There have been many films that feature farming but not many that portray it as the hard, stressful and at times unrewarding, work that it is and can be. The Levelling does just very effectively as well as telling a powerful and poignant story of an already strained family relationship having to cope with a tragedy.

Clover Catto (Ellie Kendrick) returns home to the family farm. Her younger brother Harry has committed suicide and her father Aubrey (David Troughton) is reeling under the pressures of the death, poor finances and his own drift towards alcoholism. The floods have caused devastation – he’s living in a trailer - and he has gangs of men helping him out. Clover a trained vet knows the travails of farming life but hadn’t expected the conditions she finds. Father and daughter have festering issues and clash but there’s no antipathy, their love is palpable but suppressed.

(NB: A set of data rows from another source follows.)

First-principles data

Task: estimate the HSE12s result for a (11-20)-cut slab of LaFe2Si (about 8 Å thick (on the ordered crystal's own axes), with Os for the outermost Fe).
Answer: calculated Eg 0.00 eV

Q: What does PET-OMAD-S (machine-learned potential) give for Zr3Pt [Pm-3n, cubic]?
A: The incompressibility is 129 GPa.

Q: What does DFT (PBEsol) give for HfZrAsP(11-20) surface [R3m, rhombohedral] (7.3 Å film)?
A: The electronic density of states near the Fermi level (within about 0.2 eV) is 0.416 states/eV per atom.

Q: What does DFT (r2SCAN) give for La5Ag4Cu(101) surface [P4/mmm, tetragonal] (10.8 Å film)?
A: The electronic density of states near the Fermi level (within about 0.2 eV) is 0.782 states/eV per atom.

Q: What does DFT (r2SCAN) give for the (110) surface of BaSrSi [F-43m] (13.6 Å film)?
A: The ionisation energy is 2.63 eV.

Q: What does SCAN+rVV10 give for Co incorporated on the Ru sublattice (Co_Ru) in B2 RuAl [Pm-3m, cubic] (1 in 16)?
A: The electronic density of states near the Fermi level (within about 0.4 eV) is 0.729 states/eV per atom.

Task: estimate the DFT (LDA) result for ordered Cd0.5Hg0.5S(100) surface [P-4m2, tetragonal] (14.5 Å film).
Answer: E_vac − E_CBM 5.12 eV

Task: estimate the HSEsol result for an atomically thin sheet of MgCd2Cl6 [C2/m, monoclinic] (1 layer).
Answer: E_vac − E_CBM 3.43 eV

First-principles data

rhombohedral Hg3SnF6 in R-3, #148 by r2SCAN -> net magnetic moment 0.00 μB per atom
orthorhombic Fe3OCl6 in Amm2, #38 by r2SCAN+U+rVV10 (remark: the magnetic order is undecided) -> net magnetic moment 0.40 μB per atom
TmAu in Cmcm by PBE -> shear modulus 18 GPa, Young's modulus 50 GPa
trigonal KCu2MoF6 in P312, #149 by r2SCAN+U -> formation energy -1.99 eV per atom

First-principles data

r²SCAN run on BaCu in Cmcm finished: total magnetic moment per atom = 0.07 μB per atom
r²SCAN run on lanthanum copper telluride LaCuTe2 in P21/c finished: mean atomic volume = 28.3 Å^3/atom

PrRu2Ge2 (space group I4/mmm); r2SCAN+rVV10; crystal density: 8.87 g/cm³; energy above the convex hull of competing phases: -117 meV atom⁻¹; density of states at the Fermi level: 0.41 per eV per atom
DFT results

RPBE predicts that the (013) surface plane of LiCu5Pt6O12 (P2/m) (slab: large) has an adsorption energy of H2O by RPBE of -0.86 eV, an adsorption energy of NH3 by RPBE of -1.57 eV and an adsorption energy of H2O less that of NH3 by RPBE of 0.71 eV.
RPBE predicts that the (0001) surface plane of CsTi2TaS6 (P63/mcm) has an adsorption energy of H2O by RPBE of -0.55 eV.
RPBE gives the (001) surface plane of W7ReSi4 (P4/mmm) (slab: large) an adsorption energy of H2O by RPBE of -0.25 eV, an adsorption energy of NH3 by RPBE of -0.76 eV and an adsorption energy of H2O less that of NH3 by RPBE of 0.51 eV.
RPBE gives the (110) surface plane of dinickel nitride (P4/mmm) (slab: large) an adsorption energy of H2O by RPBE of -0.18 eV, an adsorption energy of NH3 by RPBE of -0.53 eV and an adsorption energy of H2O less that of NH3 by RPBE of 0.35 eV.
RPBE gives the (0001) surface of Ti3Si2N6 (R-3m) an adsorption energy of H2O by RPBE of -0.07 eV.
RPBE gives the (130) surface of BaLa2O4 (Cmcm) an adsorption energy of H2O by RPBE of -0.70 eV.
Simulation summary

* melt-quenched amorphous InGaZnO4 (quench rate 270 K/ps), Ga atom (neighbours O at 1.81, 1.89, 2.01 and 2.15 Å; H at 1.67 Å; nearest metal Zn at 3.11 Å; 1.67 Å from the defect) at an O vacancy holding one H (charge -1; as H on metal; the missing O was bonded to 1 In and 2 Ga; nearest metals Ga at 1.7 Å, Ga at 1.8 Å, In at 2.5 Å, Ga at 3.4 Å and Zn at 3.4 Å): LAK on r²SCAN geometries (remark: such values missed their lab check; a learned potential made the glass; metals trap two of the electrons, and in HSE06 such forms are almost never as stable as charge +1; includes a lasting rearrangement of the glass) gallium-71 quadrupolar coupling C_Q -22.5 MHz, asymmetry parameter η of the electric field gradient tensor 0.21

Simulation summary

Formula, Space group, Method, Remark, ΔH_mix relative to Pt5Au4 (I4/mmm) and Rh5Au4 (I4/mmm) [meV per atom]
Pt2Rh3Au4, Fmm2, SCAN, doubtful: it includes the strain energy of another functional's geometry, 2.839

Calculations on Sn-alloyed BaTiO₃ perovskite with 6 Sn on the Ti sublattice per 8 formula units (one quasi-random cell, stress-free, space group P4mm) with r²SCAN+rVV10 (remark: not checked against measurements) yield a largest oxygen shift from the ideal position of 0.09 Å.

First-principles data

Ga₄TeSeS₂ (P3m1), V_Se×, pure-element reservoirs, 32-atom supercell by PBE+D3(BJ) => E$_f$ 2.90 eV
Sn2Si4C5Ge (P3m1), Bi substituting for Si (site 4 of 4), 25% Bi by PBEsol => density of electronic states g(E) within roughly 0.4 eV on either side of the Fermi level 0.056 states/eV per atom
ordered In$_{0.5}$Ga$_{0.5}$Sb (010) (Cm, #8), d$_{slab}$ = 14.1 Å by r2SCAN => density of electronic states g(E) within roughly 0.2 eV on either side of the Fermi level 0.376 states/eV per atom
La2Y2Sc3AlO12 (P-4) by PBEsol => calculated density 5.606 g cm⁻³, average nearest-neighbor distance 2.055 Å, a 5.508 Å, c-axis length 7.902 Å, mean interatomic distance between aluminum and its 6 nearest neighbouring atoms 1.922 Å, mean interatomic distance between scandium and its 6 nearest neighbouring atoms 2.046 Å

Ellie Kendrick’s is a poised performance as Clover, returning to the family farm elements of which are still familiar but tainted by the suicide and the brutality of the industry. David Troughton captures the desperation of a man struggling to make sense of a situation that seems to have completely enmeshed him. There’s also a strong performance from Jack Holden as the family friend James in particular a two- hander with Clover when he recounts the night of the suicide.

it is an assured and courageous directorial debut by Hope Dickson Leach broaching the sensitive issues of suicide in the farming community and devastation of Bovine TB. It is also wonderfully composed juxtaposing the beauty and the grime of the countryside and farming.

She also doesn’t flinch from depicting the realities of farming life: a male calf is destroyed; it’s of no use and dead calves are burnt. There’s no judgement as to whether it is right or wrong; it’s just what it is.